→ AIM OF THE EXERCISE
Look through the listing below and write out exactly the lines from the line with "optB88-vdW+U run on" to the line with "CAM-B3LYP run on", both included, and no others.

→ DATA FOR PROCESSING
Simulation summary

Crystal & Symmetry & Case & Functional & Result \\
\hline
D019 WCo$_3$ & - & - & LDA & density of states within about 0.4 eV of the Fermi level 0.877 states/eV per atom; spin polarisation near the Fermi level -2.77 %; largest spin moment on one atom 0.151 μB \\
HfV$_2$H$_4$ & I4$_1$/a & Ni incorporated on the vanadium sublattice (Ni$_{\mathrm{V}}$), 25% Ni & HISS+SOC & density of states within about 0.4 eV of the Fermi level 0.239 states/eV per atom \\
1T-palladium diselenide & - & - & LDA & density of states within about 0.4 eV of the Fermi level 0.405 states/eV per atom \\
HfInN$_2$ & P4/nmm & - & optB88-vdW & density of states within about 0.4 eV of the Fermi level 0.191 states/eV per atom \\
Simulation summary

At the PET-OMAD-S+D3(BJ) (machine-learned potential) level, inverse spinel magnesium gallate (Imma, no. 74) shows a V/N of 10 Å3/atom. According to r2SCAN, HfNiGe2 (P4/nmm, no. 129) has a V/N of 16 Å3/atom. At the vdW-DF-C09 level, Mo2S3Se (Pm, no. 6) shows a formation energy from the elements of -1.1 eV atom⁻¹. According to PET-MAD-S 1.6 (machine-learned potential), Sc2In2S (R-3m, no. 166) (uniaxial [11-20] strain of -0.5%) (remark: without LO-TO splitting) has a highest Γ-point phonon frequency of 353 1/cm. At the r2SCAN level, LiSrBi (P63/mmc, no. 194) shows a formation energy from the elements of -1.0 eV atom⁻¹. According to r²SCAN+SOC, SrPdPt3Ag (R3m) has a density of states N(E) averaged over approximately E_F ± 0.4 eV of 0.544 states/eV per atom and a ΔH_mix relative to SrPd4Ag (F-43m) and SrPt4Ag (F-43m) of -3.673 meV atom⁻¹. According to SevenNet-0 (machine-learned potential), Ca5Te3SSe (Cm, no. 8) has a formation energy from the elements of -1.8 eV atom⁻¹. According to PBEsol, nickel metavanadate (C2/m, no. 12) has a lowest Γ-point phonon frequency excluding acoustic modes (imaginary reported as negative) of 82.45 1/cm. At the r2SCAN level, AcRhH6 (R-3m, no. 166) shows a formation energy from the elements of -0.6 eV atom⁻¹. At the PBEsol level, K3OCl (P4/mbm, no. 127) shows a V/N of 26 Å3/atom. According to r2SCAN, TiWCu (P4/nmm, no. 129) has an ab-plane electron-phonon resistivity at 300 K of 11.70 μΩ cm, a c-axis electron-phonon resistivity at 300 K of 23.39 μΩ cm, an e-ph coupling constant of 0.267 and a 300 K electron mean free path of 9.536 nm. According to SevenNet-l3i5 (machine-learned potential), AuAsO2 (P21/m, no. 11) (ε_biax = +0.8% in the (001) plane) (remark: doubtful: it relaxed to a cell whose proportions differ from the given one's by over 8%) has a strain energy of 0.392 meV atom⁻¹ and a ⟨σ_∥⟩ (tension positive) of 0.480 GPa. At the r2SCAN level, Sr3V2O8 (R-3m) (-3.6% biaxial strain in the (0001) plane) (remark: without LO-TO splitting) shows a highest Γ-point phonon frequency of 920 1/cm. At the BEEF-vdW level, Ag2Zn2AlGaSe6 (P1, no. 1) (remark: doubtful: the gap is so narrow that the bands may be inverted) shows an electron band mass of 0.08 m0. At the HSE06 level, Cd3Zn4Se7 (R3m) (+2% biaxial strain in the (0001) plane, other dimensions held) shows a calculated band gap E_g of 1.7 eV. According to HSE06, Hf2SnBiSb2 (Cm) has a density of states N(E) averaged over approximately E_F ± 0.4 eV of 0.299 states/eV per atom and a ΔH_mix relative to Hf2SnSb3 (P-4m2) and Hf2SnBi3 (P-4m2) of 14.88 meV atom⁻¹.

--

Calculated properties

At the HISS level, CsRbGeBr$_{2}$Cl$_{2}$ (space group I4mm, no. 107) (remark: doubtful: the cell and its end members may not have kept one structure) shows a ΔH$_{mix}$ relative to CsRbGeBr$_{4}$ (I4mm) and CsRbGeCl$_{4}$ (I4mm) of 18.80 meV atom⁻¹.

* * *

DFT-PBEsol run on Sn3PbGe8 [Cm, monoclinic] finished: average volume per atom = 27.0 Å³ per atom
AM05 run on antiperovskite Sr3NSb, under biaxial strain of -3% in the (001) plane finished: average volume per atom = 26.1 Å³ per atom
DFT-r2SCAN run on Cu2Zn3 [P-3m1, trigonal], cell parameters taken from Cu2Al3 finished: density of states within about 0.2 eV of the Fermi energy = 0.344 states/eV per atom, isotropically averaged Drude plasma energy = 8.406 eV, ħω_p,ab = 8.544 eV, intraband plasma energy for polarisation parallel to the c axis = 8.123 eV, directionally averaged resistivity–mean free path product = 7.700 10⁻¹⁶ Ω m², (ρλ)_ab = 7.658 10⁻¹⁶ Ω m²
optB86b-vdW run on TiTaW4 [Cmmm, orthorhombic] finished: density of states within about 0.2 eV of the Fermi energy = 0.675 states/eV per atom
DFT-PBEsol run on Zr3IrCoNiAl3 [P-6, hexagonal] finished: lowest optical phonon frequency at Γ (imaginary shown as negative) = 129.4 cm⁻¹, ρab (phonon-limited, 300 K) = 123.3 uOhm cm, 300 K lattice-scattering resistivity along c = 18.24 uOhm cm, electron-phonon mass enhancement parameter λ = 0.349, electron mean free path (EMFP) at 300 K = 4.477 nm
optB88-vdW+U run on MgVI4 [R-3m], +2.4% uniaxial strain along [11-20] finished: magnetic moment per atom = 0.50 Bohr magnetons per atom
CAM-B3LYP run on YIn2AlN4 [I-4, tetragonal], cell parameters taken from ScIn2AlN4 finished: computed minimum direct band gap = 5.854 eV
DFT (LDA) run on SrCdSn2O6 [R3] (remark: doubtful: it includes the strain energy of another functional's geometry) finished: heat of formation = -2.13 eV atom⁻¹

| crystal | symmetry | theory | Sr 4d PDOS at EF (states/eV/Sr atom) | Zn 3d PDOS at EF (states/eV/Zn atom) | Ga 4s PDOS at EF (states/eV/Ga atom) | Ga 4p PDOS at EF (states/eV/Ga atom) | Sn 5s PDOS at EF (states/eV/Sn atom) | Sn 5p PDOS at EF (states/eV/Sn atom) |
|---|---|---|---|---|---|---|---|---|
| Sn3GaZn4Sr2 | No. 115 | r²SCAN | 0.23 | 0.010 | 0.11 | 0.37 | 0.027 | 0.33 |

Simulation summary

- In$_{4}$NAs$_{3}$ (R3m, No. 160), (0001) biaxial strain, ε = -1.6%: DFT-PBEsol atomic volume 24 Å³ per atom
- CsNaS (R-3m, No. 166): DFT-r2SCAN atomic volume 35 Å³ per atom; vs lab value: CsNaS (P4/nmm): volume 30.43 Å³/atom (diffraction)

→ TASK SOLUTION
optB88-vdW+U run on MgVI4 [R-3m], +2.4% uniaxial strain along [11-20] finished: magnetic moment per atom = 0.50 Bohr magnetons per atom
CAM-B3LYP run on YIn2AlN4 [I-4, tetragonal], cell parameters taken from ScIn2AlN4 finished: computed minimum direct band gap = 5.854 eV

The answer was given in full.